This fantastic porcelain plaque takes after Raphael's famous 'Deposition' altarpiece, also known as the Pala Baglioni, which he completed in 1507.
The altarpiece was originally commissioned by Florentine noblewoman Atalanta Baglioni in memory of her murdered son; and the completed version consisted of a central panel, known as The Entombment, together with several panels above and below. The lower panels, known in Renaissance painting as the predella, were decorated with grisaille depictions of the Theological Virtues. It is these panels which the present plaque imitates.
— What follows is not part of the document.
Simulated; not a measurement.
{"formula": "MnZr4S8", "space_group": "R-3m", "property": "magnetic ground state among collinear orders", "method": {"name": "r²SCAN", "program": "dft", "known_error": "On metals of V to Ni other than oxides and halides in our tests, it told rightly whether a magnet has a net moment or is an antiferromagnet in 82 of 96, made strong magnets' net moments 14% too large on average, and gave moments to 13 of 22 that have no magnetic order. Its competing phases and elements may have used any of our builds. Put on one zero, their energies agreed within 0.13 meV per atom in nine of ten, but about one magnetic run in fifty ended in another state."}, "notes": ["The moments are spins alone, and a site's is that within a sphere whose radius is about 0.4 of its atom's shortest bond.", "A label such as Zr2 counts that element's sites, in the structure's order.", "Plain r²SCAN's moments in the antiferromagnetic metals that we tested were about right where the measured ones are large, but 1 to 2 μB too high where those are about 2 μB or less. Plain r²SCAN also gives moments, small or large, to many metals that have no magnetic order.", "Without a U, r²SCAN can turn an insulating sulfide or selenide with moments into a metal, as r²SCAN did GaV₄S₈ in our tests, though most such metals had no gap in HSE06 either."], "caution": "Some of these results are doubtful; see the notes after them.", "values": {"magnetic_order": "antiferromagnetic", "kind_of_order_is_decided_in_this_method": true, "net_moment_μB_per_formula_unit": 0.0, "site_moments_μB": {"Mn": [4.27, -4.27], "Zr2": [0.07, -0.07, 0.0]}, "list_of_orders": [{"order": "the ground state's order (spins opposed in 2/3 of the Mn–Mn pairs at 7.28 Å and 1/3 at 7.39 Å)", "energy_meV_per_magnetic_atom": -28}, {"order": "parallel spins", "energy_meV_per_magnetic_atom": 0}, {"order": "spins opposed in 2/3 of the Mn–Mn pairs at 7.28 Å and 2/3 at 7.39 Å", "energy_meV_per_magnetic_atom": 15.0}, {"order": "spins opposed in none of the Mn–Mn pairs at 7.28 Å and all at 7.39 Å", "energy_meV_per_magnetic_atom": 18.9}]}, "structure": {"cell": {"a": 7.28, "c": 18.226}, "sites": [["Mn", "3a", 0, 0, 0], ["Zr", "3b", 0, 0, 0.5], ["Zr", "9d", 0.5, 0, 0.5], ["S", "6c", 0, 0, 0.2467], ["S", "18h", 0.1663, 0.8337, 0.0833]], "relaxed_in": "r²SCAN", "starting_structure": "a calculated one from the Alexandria database"}, "ground_state": {"method": "r²SCAN", "program": "dft", "energy_above_hull_meV_per_atom": 26}, "notes_on_the_results": {"notes": ["By their coarse meshes of k-points, the list's energies can be several meV off.", "Spins are opposed in 2/3 of the Mn–Mn pairs at 7.28 Å and in 1/3 at 7.39 Å. The spins form alternating (101) layers, 6.0 Å apart. With its spins parallel, the net moment is 4.13 μB per formula unit, which counts the spin outside the spheres too.", "This is the lowest state found from six collinear starts. The list's distances and energies, per Mn, are from rougher runs with fewer k-points, on the structure relaxed from parallel spins. With the full k-points, and relaxed only where that promised a gain, this state lies 15.5 meV per Mn below parallel spins. Relaxing this order promised next to no gain, so its structure is the one to which the parallel start relaxed."]}}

the two crystals would react in time, or whether this interface could be grown. Other faces, endings or oxygen contents can give very different values."], "caution": "Some of these results are doubtful; see the notes after them.", "substrate": {"formula": "Sr2B2O5", "space_group": "P2_1/c", "lattice_lengths_A": [7.723, 5.335, 11.824], "face": "(001)", "cells_in_the_ending": 1, "outer_planes_before_relaxing": "SrO₂, SrO at 0.4 Å, B₂O at 1.0 Å, O₂ at 2.0 Å", "on_the_relaxed_bare_face": "each element's outermost atom lies at a depth of 0.0 Å for O, 0.3 Å for Sr and 0.9 Å for B", "hse06_gap_eV": 6.17, "r2scan_rvv10_gap_without_spin_orbit_coupling_eV": 4.93, "spin_orbit_coupling_included": true, "bare_ionisation_energy_eV": 6.19, "bare_electron_affinity_eV": 0.02}, "film": {"formula": "HfGe2", "space_group": "Cmcm", "lattice_lengths_A": [3.78, 14.938, 3.733], "face": "(010)", "cells_in_the_ending": 1, "outer_planes_before_relaxing": "Hf, Ge at 0.7 Å, Ge at 2.5 Å", "on_the_relaxed_bare_face": "each element's outermost atom lies at a depth of 0.0 Å for Ge and 0.2 Å for Hf", "note": "The lattice lengths are the unstrained crystal's, and the bare levels the strained film's.", "bare_work_function_eV": 3.92}, "fit": "6 cells of HfGe₂(010) on 2 of Sr₂B₂O₅(001), with [101] along [010], in 82.4 Å² and 216 atoms; the film is strained by +0.5% and −3.2% in the plane and +1.4% along its normal", "values": {"electron_barrier_eV": 1.14, "hole_barrier_eV": 5.03, "work_of_separation_J_per_m2": 1.13, "shortest_distance_across_A": 2.16, "interface_dipole_eV": 2.76}, "standard_errors": {}, "definitions": {"electron_barrier_eV": "The substrate's conduction edge less the Fermi level.", "hole_barrier_eV": "The Fermi level less the substrate's valence edge.", "work_of_separation_J_per_m2": "The energy to part the interface into two relaxed slabs, with the film still strained.", "shortest_distance_across_A": "The shortest distance between an atom of the substrate and one of the film.", "interface_dipole_eV": "How far joining raises the film's levels against the substrate's, from where a common vacuum level puts them."}, "search": ["the learned potential PET-MAD, with D3's dispersion, relaxed 30 placings of 2 pairs of endings, and has a work of separation of 0.92 J/m² for this one", "Sr₂B₂O₅ ends, before relaxing and in one cell of its face, in SrO₂, SrO at 0.4 Å, B₂O at 1.0 Å, O₂ at 2.0 Å", "HfGe₂ ends, before relaxing and in one cell of its face, in Hf, Ge at 0.7 Å, Ge at 2.5 Å"], "other_endings": ["in the same DFT with HfGe₂ ending in Ge₂, Hf at 2.2 Å, Ge at 2.9 Å, which ranks 0.57 J/m² behind: electron barrier 3.21 eV, hole barrier 2.96 eV, dipole +2.00 eV and work of separation 0.69 J/m², with a bare work function of 5.24 eV for HfGe₂ and Ge–O nearest across (its joined cell's furthest atom, of Ge, moved 0.85 Å)"], "bonding": "shortest distance across 2.16 Å (Hf–O, the film's atom first); contacts within 1.17 times their covalent radii and 0.7 Å of both atoms' shortest: Hf–O 4.9 per nm² at 2.16–2.35 Å, Ge–Sr 4.9 per nm² at 3.05–3.17 Å, Hf–Sr 2.4 per nm² at 3.51–3.52 Å", "structure": {"cell_A": [[5.335, 0.0, 0.0], [0.0, 15.445, 0.0], [0.0, 0.0, 50.4]], "symbols": "O Sr O O Sr B B O O O O B B Sr O O Sr O O Sr O O Sr B B O O O O B B Sr O O Sr O O Sr O O Sr B B O O O O B B Sr O O Sr O O Sr O O Sr B B O O O O B B Sr O O Sr O O Sr O O Sr B B O O O O B B Sr O O Sr O O Sr O O Sr B B O O O O B B Sr O O Sr O O Sr O O Sr B B O O O O B B Sr O O Sr O O Sr O O Sr B B O O O O B B Sr O O Sr O Ge Ge Hf Ge Ge Hf Ge Ge Hf Ge Ge Hf Ge Ge Hf Ge Ge Hf Ge Ge Hf Ge Ge Hf Ge Ge Hf Ge Ge Hf Ge Ge Hf Ge Ge Hf Ge Ge Hf Ge Ge Hf Ge Ge Hf Ge Ge Hf Ge Ge Hf Ge Ge Hf Ge Ge Hf Ge Ge Hf Ge Ge Hf Ge Ge Hf Ge Ge Hf Ge Ge Hf", "substrate_atoms": 144, "positions_from_the_learned_potential_A": [[4.66, 6.99, 6.8], [3.1, 1.36, 7.06], [4.44, 3.32, 7.25], [1.51, 3.15, 7.08], [2.91, 5.23, 7.31], [0.36, 3.57, 7.64], [0.14, 7.44, 7.77], [1.49, 7.33, 7.89], [4.73, 0.46, 8.77], [0.6, 4.43, 8.79], [3.78, 5.24, 9.63], [5.13, 5.14, 9.75], [4.94, 1.27, 9.92], [2.41, 7.31, 10.34], [3.79, 1.73, 10.48], [0.82, 1.46, 10.49], [2.19, 3.53, 10.68], [0.54, 5.65, 10.77], [3.18, 7.28, 12.7], [4.85, 1.72, 12.79], [3.49, 3.8, 12.94], [1.13, 3.5, 13.02], [5.09, 5.65, 13.12], [2.3, 3.96, 13.56], [2.42, 0.1, 13.69], [1.07, 0.01, 13.83], [3.22, 0.87, 14.61], [2.12, 4.72, 14.75], [4.26, 5.58, 15.53], [2.92, 5.49, 15.67], [3.04, 1.63, 15.8], [0.24, 7.67, 16.24], [4.2, 2.08, 16.34], [1.85, 1.79, 16.42], [0.48, 3.87, 16.57], [2.16, 6.03, 16.66], [4.83, 7.64, 18.6], [3.15, 2.08, 18.69], [4.52, 4.15, 18.84], [1.54, 3.86, 18.92], [2.91, 6.0, 19.03], [0.37, 4.31, 19.46], [0.25, 0.46, 19.59], [1.6, 0.37, 19.73], [4.78, 1.22, 20.52], [0.55, 5.08, 20.65], [3.74, 5.93, 21.43], [5.09, 5.84, 21.57], [4.96, 1.99, 21.7], [2.43, 0.3, 22.14], [3.8, 2.44, 22.24], [0.82, 2.15, 22.32], [2.19, 4.23, 22.47], [0.51, 6.38, 22.57], [3.2, 0.41, 24.6], [4.79, 2.44, 24.56], [3.4, 4.62, 24.77], [1.11, 4.14, 25.25], [5.12, 6.35, 24.87], [2.31, 4.72, 25.55], [2.25, 0.55, 25.54], [0.91, 0.55, 25.35], [2.63, 0.72, 26.93], [2.21, 5.54, 26.74], [4.41, 6.2, 27.38], [3.09, 6.23, 27.63], [3.0, 1.95, 27.54], [0.29, 0.45, 27.77], [4.17, 2.5, 27.14], [2.11, 2.4, 28.48], [0.43, 4.21, 27.89], [2.44, 6.9, 28.64], [4.66, 14.72, 6.8], [3.1, 9.08, 7.06], [4.44, 11.05, 7.25], [1.51, 10.87, 7.08], [2.91, 12.95, 7.31], [0.36, 11.29, 7.64], [0.14, 15.16, 7.77], [1.49, 15.05, 7.89], [4.73, 8.19, 8.77], [0.6, 12.16, 8.79], [3.78, 12.96, 9.63], [5.13, 12.86, 9.75], [4.94, 8.99, 9.92], [2.41, 15.03, 10.34], [3.79, 9.45, 10.48], [0.82, 9.18, 10.49], [2.19, 11.25, 10.68], [0.54, 13.37, 10.77], [3.18, 15.01, 12.7], [4.85, 9.44, 12.79], [3.49, 11.52, 12.94], [1.13, 11.23, 13.02], [5.09, 13.37, 13.12], [2.3, 11.68, 13.56], [2.42, 7.82, 13.69], [1.07, 7.73, 13.83], [3.22, 8.59, 14.61], [2.12, 12.44, 14.75], [4.26, 13.3, 15.53], [2.92, 13.21, 15.67], [3.04, 9.35, 15.8], [0.24, 15.39, 16.24], [4.2, 9.81, 16.34], [1.85, 9.52, 16.42], [0.48, 11.59, 16.57], [2.16, 13.75, 16.66], [4.83, 15.36, 18.6], [3.15, 9.8, 18.69], [4.52, 11.87, 18.84], [1.54, 11.58, 18.92], [2.91, 13.72, 19.03], [0.37, 12.04, 19.46], [0.25, 8.18, 19.59], [1.6, 8.09, 19.73], [4.78, 8.95, 20.52], [0.55, 12.8, 20.65], [3.74, 13.66, 21.43], [5.09, 13.57, 21.57], [4.96, 9.71, 21.7], [2.43, 8.02, 22.14], [3.8, 10.16, 22.24], [0.82, 9.87, 22.32], [2.19, 11.95, 22.47], [0.51, 14.11, 22.57], [3.37, 8.0, 24.43], [4.92, 10.08, 24.51], [3.39, 12.05, 24.84], [1.02, 11.99, 24.87], [4.89, 14.0, 24.78], [2.2, 12.36, 25.4], [2.63, 8.44, 25.47], [1.28, 8.35, 25.57], [3.49, 9.04, 26.49], [2.1, 13.21, 26.54], [4.32, 13.81, 27.3], [3.05, 13.43, 27.58], [3.1, 9.8, 27.64], [0.39, 8.23, 27.91], [4.14, 10.05, 28.52], [1.86, 10.22, 27.73], [0.39, 11.99, 28.09], [2.55, 13.14, 28.81], [0.93, 8.77, 43.6], [3.6, 8.77, 43.58], [2.26, 10.05, 41.29], [2.27, 7.47, 40.85], [0.93, 11.34, 38.99], [0.93, 8.76, 38.25], [2.26, 7.47, 36.09], [2.26, 10.05, 36.08], [3.59, 8.77, 33.91], [0.94, 8.8, 32.83], [1.69, 10.03, 30.61], [4.37, 9.96, 30.74], [0.93, 13.91, 43.6], [3.6, 13.92, 43.58], [2.26, 15.19, 41.29], [2.27, 12.62, 40.85], [0.93, 1.04, 38.99], [0.93, 13.91, 38.25], [2.26, 12.62, 36.09], [2.26, 15.19, 36.08], [3.59, 13.88, 33.96], [0.95, 13.86, 33.23], [2.24, 15.26, 31.46], [4.92, 15.17, 31.22], [3.6, 11.34, 43.6], [0.93, 11.34, 43.58], [4.93, 12.62, 41.29], [4.93, 10.04, 40.85], [3.59, 13.91, 38.99], [3.59, 11.34, 38.25], [4.93, 10.05, 36.09], [4.93, 12.62, 36.08], [0.88, 11.28, 33.92], [3.53, 11.29, 33.02], [5.13, 12.51, 31.15], [2.48, 12.73, 30.85], [0.93, 3.62, 43.6], [3.6, 3.62, 43.58], [2.26, 4.9, 41.29], [2.27, 2.32, 40.85], [0.93, 6.19, 38.99], [0.93, 3.61, 38.25], [2.26, 2.32, 36.09], [2.26, 4.9, 36.08], [3.5, 3.65, 33.98], [0.86, 3.51, 33.16], [2.16, 4.81, 31.39], [4.81, 4.67, 31.25], [3.6, 1.04, 43.6], [0.93, 1.05, 43.58], [4.93, 2.32, 41.29], [4.93, 15.19, 40.85], [3.59, 3.61, 38.99], [3.59, 1.04, 38.25], [4.93, 15.2, 36.09], [4.93, 2.32, 36.08], [1.02, 1.0, 33.98], [3.7, 1.18, 33.06], [4.78, 2.19, 30.32], [2.12, 2.31, 30.72], [3.6, 6.19, 43.6], [0.93, 6.19, 43.58], [4.93, 7.47, 41.29], [4.93, 4.9, 40.85], [3.59, 8.76, 38.99], [3.59, 6.19, 38.25], [4.93, 4.9, 36.09], [4.93, 7.47, 36.08], [0.93, 6.2, 33.92], [3.58, 6.23, 33.14], [4.94, 7.33, 31.08], [2.32, 7.35, 30.74]], "relaxed_positions_A": [[4.66, 6.99, 6.8], [3.1, 1.36, 7.06], [4.44, 3.32, 7.25], [1.51, 3.15, 7.08], [2.91, 5.23, 7.31], [0.36, 3.57, 7.64], [0.14, 7.44, 7.77], [1.49, 7.33, 7.89], [4.73, 0.46, 8.77], [0.6, 4.43, 8.79], [3.78, 5.24, 9.63], [5.13, 5.14, 9.75], [4.94, 1.27, 9.92], [2.41, 7.31, 10.34], [3.79, 1.73, 10.48], [0.82, 1.46, 10.49], [2.19, 3.53, 10.68], [0.54, 5.65, 10.77], [3.18, 7.28, 12.7], [4.85, 1.72, 12.79], [3.49, 3.8, 12.94], [1.13, 3.5, 13.02], [5.09, 5.65, 13.12], [2.3, 3.96, 13.56], [2.42, 0.1, 13.69], [1.07, 0.01, 13.83], [3.22, 0.87, 14.61], [2.12, 4.72, 14.75], [4.26, 5.58, 15.53], [2.92, 5.49, 15.67], [3.04, 1.63, 15.8], [0.24, 7.67, 16.24], [4.2, 2.08, 16.34], [1.85, 1.79, 16.42], [0.48, 3.87, 16.57], [2.16, 6.03, 16.66], [4.83, 7.64, 18.6], [3.15, 2.08, 18.69], [4.52, 4.15, 18.84], [1.54, 3.86, 18.92], [2.91, 6.0, 19.03], [0.37, 4.31, 19.46], [0.25, 0.46, 19.59], [1.6, 0.37, 19.73], [4.78, 1.22, 20.52], [0.55, 5.08, 20.65], [3.74, 5.93, 21.43], [5.09, 5.84, 21.57], [4.96, 1.99, 21.7], [2.43, 0.3, 22.14], [3.8, 2.44, 22.24], [0.82, 2.15, 22.32], [2.19, 4.23, 22.47], [0.51, 6.38, 22.57], [3.17, 0.38, 24.56], [4.79, 2.43, 24.63], [3.44, 4.63, 24.7], [1.14, 4.16, 25.08], [5.15, 6.36, 24.91], [2.32, 4.74, 25.45], [2.26, 0.54, 25.55], [0.91, 0.56, 25.4], [2.71, 0.71, 26.91], [2.17, 5.56, 26.62], [4.37, 6.19, 27.32], [3.04, 6.23, 27.56], [3.04, 1.97, 27.52], [0.4, 0.34, 27.92], [4.17, 2.56, 27.08], [2.09, 2.4, 28.43], [0.44, 4.24, 27.92], [2.38, 6.86, 28.58], [4.66, 14.72, 6.8], [3.1, 9.08, 7.06], [4.44, 11.05, 7.25], [1.51, 10.87, 7.08], [2.91, 12.95, 7.31], [0.36, 11.29, 7.64], [0.14, 15.16, 7.77], [1.49, 15.05, 7.89], [4.73, 8.19, 8.77], [0.6, 12.16, 8.79], [3.78, 12.96, 9.63], [5.13, 12.86, 9.75], [4.94, 8.99, 9.92], [2.41, 15.03, 10.34], [3.79, 9.45, 10.48], [0.82, 9.18, 10.49], [2.19, 11.25, 10.68], [0.54, 13.37, 10.77], [3.18, 15.01, 12.7], [4.85, 9.44, 12.79], [3.49, 11.52, 12.94], [1.13, 11.23, 13.02], [5.09, 13.37, 13.12], [2.3, 11.68, 13.56], [2.42, 7.82, 13.69], [1.07, 7.73, 13.83], [3.22, 8.59, 14.61], [2.12, 12.44, 14.75], [4.26, 13.3, 15.53], [2.92, 13.21, 15.67], [3.04, 9.35, 15.8], [0.24, 15.39, 16.24], [4.2, 9.81, 16.34], [1.85, 9.52, 16.42], [0.48, 11.59, 16.57], [2.16, 13.75, 16.66], [4.83, 15.36, 18.6], [3.15, 9.8, 18.69], [4.52, 11.87, 18.84], [1.54, 11.58, 18.92], [2.91, 13.72, 19.03], [0.37, 12.04, 19.46], [0.25, 8.18, 19.59], [1.6, 8.09, 19.73], [4.78, 8.95, 20.52], [0.55, 12.8, 20.65], [3.74, 13.66, 21.43], [5.09, 13.57, 21.57], [4.96, 9.71, 21.7], [2.43, 8.02, 22.14], [3.8, 10.16, 22.24], [0.82, 9.87, 22.32], [2.19, 11.95, 22.47], [0.51, 14.11, 22.57], [3.4, 8.02, 24.41], [4.94, 10.08, 24.54], [3.41, 12.07, 24.77], [1.04, 11.99, 24.81], [4.91, 14.03, 24.85], [2.22, 12.38, 25.34], [2.66, 8.47, 25.46], [1.31, 8.41, 25.52], [3.51, 9.06, 26.48], [2.1, 13.24, 26.46], [4.29, 13.78, 27.3], [3.01, 13.45, 27.57], [3.15, 9.8, 27.69], [0.4, 8.21, 27.87], [4.22, 10.04, 28.53], [1.89, 10.16, 27.81], [0.4, 11.94, 27.95], [2.4, 13.21, 28.76], [0.69, 8.7, 43.7], [3.35, 8.7, 43.68], [2.02, 9.98, 41.39], [2.02, 7.4, 40.95], [0.68, 11.27, 39.09], [0.68, 8.7, 38.35], [2.02, 7.41, 36.18], [2.02, 9.98, 36.18], [3.28, 8.77, 33.97], [0.6, 8.6, 33.0], [1.99, 10.02, 31.28], [4.63, 10.04, 30.84], [0.69, 13.85, 43.7], [3.35, 13.85, 43.68], [2.02, 15.13, 41.39], [2.02, 12.55, 40.95], [0.68, 0.97, 39.09], [0.68, 13.84, 38.35], [2.02, 12.56, 36.18], [2.02, 15.13, 36.18], [3.28, 13.89, 34.01], [0.6, 13.73, 33.16], [2.03, 15.26, 31.56], [4.71, 15.39, 31.26], [3.36, 11.27, 43.7], [0.69, 11.28, 43.68], [4.69, 12.55, 41.39], [4.69, 9.98, 40.95], [3.35, 13.84, 39.09], [3.35, 11.27, 38.35], [4.69, 9.98, 36.18], [4.69, 12.55, 36.18], [0.74, 11.18, 33.97], [3.43, 11.34, 33.09], [4.87, 12.79, 30.75], [2.21, 12.73, 30.85], [0.69, 3.55, 43.7], [3.35, 3.55, 43.68], [2.02, 4.83, 41.39], [2.02, 2.26, 40.95], [0.68, 6.12, 39.09], [0.68, 3.55, 38.35], [2.02, 2.26, 36.18], [2.02, 4.83, 36.18], [3.29, 3.62, 34.05], [0.66, 3.43, 33.23], [2.07, 4.79, 31.54], [4.73, 4.7, 31.26], [3.36, 0.98, 43.7], [0.69, 0.98, 43.68], [4.69, 2.26, 41.39], [4.69, 15.13, 40.95], [3.35, 3.55, 39.09], [3.35, 0.97, 38.35], [4.69, 15.13, 36.18], [4.69, 2.26, 36.18], [0.76, 0.91, 34.06], [3.4, 1.1, 33.27], [4.72, 2.32, 30.19], [2.09, 2.31, 30.7], [3.36, 6.13, 43.7], [0.69, 6.13, 43.68], [4.69, 7.41, 41.39], [4.69, 4.83, 40.95], [3.35, 8.7, 39.09], [3.35, 6.12, 38.35], [4.69, 4.83, 36.18], [4.69, 7.41, 36.18], [0.77, 6.08, 34.01], [3.44, 6.24, 33.18], [4.88, 7.34, 30.72], [2.22, 7.31, 30.78]], "largest_force_eV_per_A": 0.063}, "notes_on_the_results": {"warnings": ["The joined cell has rearranged, moving an atom of O in Sr₂B₂O₅ by 1.3 Å and an atom of Ge in HfGe₂ by 1.3 Å, and another search could end elsewhere."]}, "run_times": ["structure search with the learned potential PET-MAD and D3 (216 atoms): 745 s on 16 vCPUs (AMD EPYC).", "r²SCAN+rVV10 potentials and edges of a bulk crystal in our DFT code (36 atoms): 8 s on 16 vCPUs (AMD EPYC).", "HSE06 band edges of a bulk crystal in our DFT code (36 atoms): 28 s on 60 vCPUs (AMD EPYC).", "r²SCAN+rVV10 relaxation of a slab in our DFT code (216 atoms): 5,680 s on 16 vCPUs (Intel Xeon).", "r²SCAN+rVV10 relaxation of a slab in our DFT code, 6 runs (72 to 216 atoms): 200 to 3,950 s each on 16 vCPUs (AMD EPYC, Intel Xeon).", "r²SCAN+rVV10 single point of a slab in our DFT code, 2 runs (216 atoms): 242 to 408 s each on 60 vCPUs (Intel Xeon).", "r²SCAN+rVV10 single point of a slab in our DFT code, 3 runs (72 to 144 atoms): 82 to 175 s each on 16 vCPUs (AMD EPYC)."]}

During the French Revolutionary Wars of the 1790s, Raphael's altarpiece was one of a number of paintings looted and taken to France. It was around this time that the porcelain artists at the Sevres and Paris porcelain workshops made a number of copies on porcelain of the Deposition panels; and it is therefore likely that this piece, dating from around this time, was made in France (though it could also be Russian). The altarpiece was finally returned to Italy in 1815; and the predella panels can now be found in the Vatican Museum, while The Entombment hangs in the Galleria Borghese.
This plaque is divided into three compartments, after the original predella panels. Each compartment represents one of the Theological Virtues (Hope, Charity, and Faith), qualities which in traditional Catholic Christianity, are believed to lead to salvation. The top panel represents Hope, and shows a woman holding a torch; while the middle panel represents Charity and shows a mother with her children; and the bottom panel represents Faith, and shows a woman with her hands held together in prayer. Each central figure is flanked by a winged putto at either side.
All of the paintings are rendered in grisaille or monochrome on a green ground. The compartments are divided by foliate scrollwork borders, and the plaque is set inside an ormolu frame with a hanging loop at the top.